To: American Spirit who wrote (386303)4/5/2003 1:12:36 PM
From: TideGlider  Read Replies (1) | Respond to of 769670
 
A two year vacation? You just started criticizing Bush Now? The Dems just started critizing? Poor memory is the greatest hope for the DNC. Reinvent themselves.



To: American Spirit who wrote (386303)4/5/2003 2:51:09 PM
From: Jerrel Peters  Respond to of 769670
 
Iraqi Soldiers: We Had to Eat Grass, Witness Executions

Human Rights Watch on Friday revealed the first independent, substantial
information about Iraqi army deserters since the war began, and it ain't pretty.

Many of the 26 soldiers interviewed by the organization spoke of extremely
low pay ($2 or even less a month) and meager food rations. One witness
described the summary execution of 10 suspected deserters. Others said
they knew of execution squads of 10 to 12 men.

"Some days we were so hungry we would eat grass, which we mixed with a
little water," said a 21-year-old soldier from Baghdad whose unit was part of
the Fifth Corps. "We didn't wash ourselves for 40 days. Often there was no
drinking water, and they would give us jerry cans and tell us to go and fill
them from the pools of water that gathered on the ground when it rained."
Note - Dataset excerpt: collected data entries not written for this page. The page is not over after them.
HfZrTi2Te8 (P21/m), 2 + 2 superlattice by rev-vdW-DF2 -> average volume per atom 28.1 Å³/atom
Pt2AuIn (I4/mmm) by SevenNet-l3i5 (machine-learned potential) -> average volume per atom 17.3 Å³/atom
tetragonal Ca6SiGeO2 (P4/mmm, No. 123), superlattice, 2/2 stacking by HSE06 -> average volume per atom 20.9 Å³/atom
MoSi2-type Au2Al by r²SCAN -> average volume per atom 16.4 Å³/atom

Simulation summary

When an O atom (bonded to 2 Ga and 1 Zn; 3.46 Å from the defect) at an O vacancy holding two H (charge 0; as two H on metals; the missing O was bonded to 3 Ga; nearest metals Ga at 1.8 Å, Ga at 2.0 Å, Ga at 2.4 Å, Ga at 2.8 Å and Zn at 3.2 Å) in amorphous In-Ga-Zn oxide (In:Ga:Zn = 1:4:1) is calculated with r2SCAN (remark: not checked against measurements; a learned potential made the glass; with the core hole its sign may differ), the O 1s BE shift (initial state only) vs. mean O BE of the defect-free film is -0.40 eV and the ΔE$_{B}$(O 1s, initial state) with respect to the same site in the defect-free cell is 0.00 eV.
When an O atom (bonded to 1 In, 1 Ga and 2 Zn; 3.96 Å from the defect) at an O vacancy holding one H (charge +1; as H on metal; the missing O was bonded to 1 In, 1 Ga and 2 Zn; nearest metals Zn at 2.1 Å, Ga at 2.1 Å, In at 2.1 Å, Zn at 2.3 Å and Zn at 3.3 Å) in InGaZnO$_{4}$ in the amorphous phase is calculated with r2SCAN (remark: not checked against measurements; a learned potential made the glass; without the cell's charged background, about 0.2 eV higher per unit of positive charge; with the core hole its sign may differ), the O 1s BE shift (initial state only) vs. mean O BE of the defect-free film is -0.27 eV and the ΔE$_{B}$(O 1s, initial state) with respect to the same site in the defect-free cell is 0.00 eV.
When an O atom (bonded to 4 Ga; 3.54 Å from the defect) at interstitial H (charge +1; as a hydroxyl; nearest metals Ga at 2.4 Å, Ga at 2.6 Å, Ga at 2.6 Å, Ga at 3.1 Å and Ga at 3.4 Å) in Ga$_{2}$O$_{3}$ in the amorphous phase is calculated with r2SCAN (remark: not checked against measurements; a learned potential made the glass; includes a lasting rearrangement of the glass; without the cell's charged background, about 0.2 eV higher per unit of positive charge; with the core hole its sign may differ), the O 1s BE shift (initial state only) vs. mean O BE of the defect-free film is 0.93 eV and the ΔE$_{B}$(O 1s, initial state) with respect to the same site in the defect-free cell is 0.12 eV.
When an O atom (bonded to 2 In, 1 Ga and 1 Zn; 3.31 Å from the defect) at an O vacancy (charge 0; the missing O was bonded to 1 In and 2 Ga; nearest metals Ga at 1.6 Å, Ga at 1.6 Å, In at 2.7 Å, Ga at 3.2 Å and Zn at 3.3 Å) in amorphous InGaZnO_x (In/Ga/Zn molar ratio 2/1/2) is calculated with r2SCAN (remark: not checked against measurements; a learned potential made the glass; with the core hole its sign may differ), the O 1s BE shift (initial state only) vs. mean O BE of the defect-free film is 0.23 eV and the ΔE$_{B}$(O 1s, initial state) with respect to the same site in the defect-free cell is -0.17 eV.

the gadolinium dysprosium vanadium oxide GdDyV$_{2}$O$_{8}$ (I$\bar{4}$m2, no. 119) was studied in DFT-PBEsol (remark: doubtful), where its energy of mixing ΔE$_{mix}$ (reference states: GdVO$_{4}$ and DyVO$_{4}$, both in space group I41/amd) equals 3.229 meV/atom.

Calculated properties

We ran Stillinger-Weber (force field) on Cd₄S₄SeZn (No. 8) and found that its bulk modulus B_0 is 62 GPa.
When Hf₂NiPtSn₂ (No. 160) is calculated with PET-OMat-S (machine-learned potential), the bulk modulus B_0 is 131 GPa.
When BiNaO₆TiZr (No. 8) is calculated with MACE-MPA-0 (machine-learned potential), the bulk modulus B_0 is 56 GPa.
When AsCo₈P₃ (No. 6) is calculated with PET-OMat-S (machine-learned potential), the bulk modulus B_0 is 190 GPa.
When AsHgNaSb₃Sc₃ (No. 160) is calculated with PET-OMat-S (machine-learned potential), the bulk modulus B_0 is 37 GPa.
We ran MACE-MPA-0 (machine-learned potential) on FeMnNi (No. 47) and found that its bulk modulus B_0 is 128 GPa.
When BiSbSeTe2 (R3m) is calculated with PET-OMat-S+D3(BJ) (machine-learned potential), the bulk modulus B_0 is 44 GPa.
We ran MEAM (force field) on NiPd (No. 187) and found that its bulk modulus B_0 is 185 GPa.
When FHfN (No. 31) is calculated with SevenNet-0 (machine-learned potential), the bulk modulus B_0 is 137 GPa.
We ran SevenNet-l3i5 (machine-learned potential) on TiW₆ (No. 12) and found that its bulk modulus B_0 is 270 GPa.
We ran PET-MAD-S 1.6 (machine-learned potential) on AlCd₂GaS₁₄Y₆ (No. 143) and found that its bulk modulus B_0 is 57 GPa.
We ran PET-OMAD-S (machine-learned potential) on TiTa2Si6 (C222) and found that its bulk modulus B_0 is 165 GPa.
When AlGa₄N₅ (No. 82) is calculated with PET-MAD-S 1.6 (machine-learned potential), the bulk modulus B_0 is 193 GPa.
When GePt₂SiTi₂ (No. 160) is calculated with PET-MAD-S 1.6 (machine-learned potential), the bulk modulus B_0 is 168 GPa.
We ran PET-OMat-S (machine-learned potential) on Co₂Fe₂Ni₃Pt (No. 107) and found that its bulk modulus B_0 is 176 GPa.
When C₃Hf₂Ti (No. 139) is calculated with GGA-PBEsol, the bulk modulus B_0 is 249 GPa.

Some of the Iraqi soldiers described inhumane punishments including
beatings or being forced to crawl across stones on their bare knees or backs.
One showed the scars on his back from this punishment. Their officers
frequently warned them that they would be executed if they tried to escape.
Several deserters said their officers forced them to remain in their positions
during the air strikes, telling them to "die like men."

The eyewitness to an execution said that on March 26, 10 deserters were
brought to an open field where a colonel had gathered other units to witness
the execution. "This is what happens to betrayers of our nation," the colonel
told the assembled troops, according to the witness. He then began shooting
the alleged deserters one by one. Other members of the execution squad
joined in. The colonel then ordered the bodies to be dragged up onto a hillside
so the soldiers would have a better view of the corpses.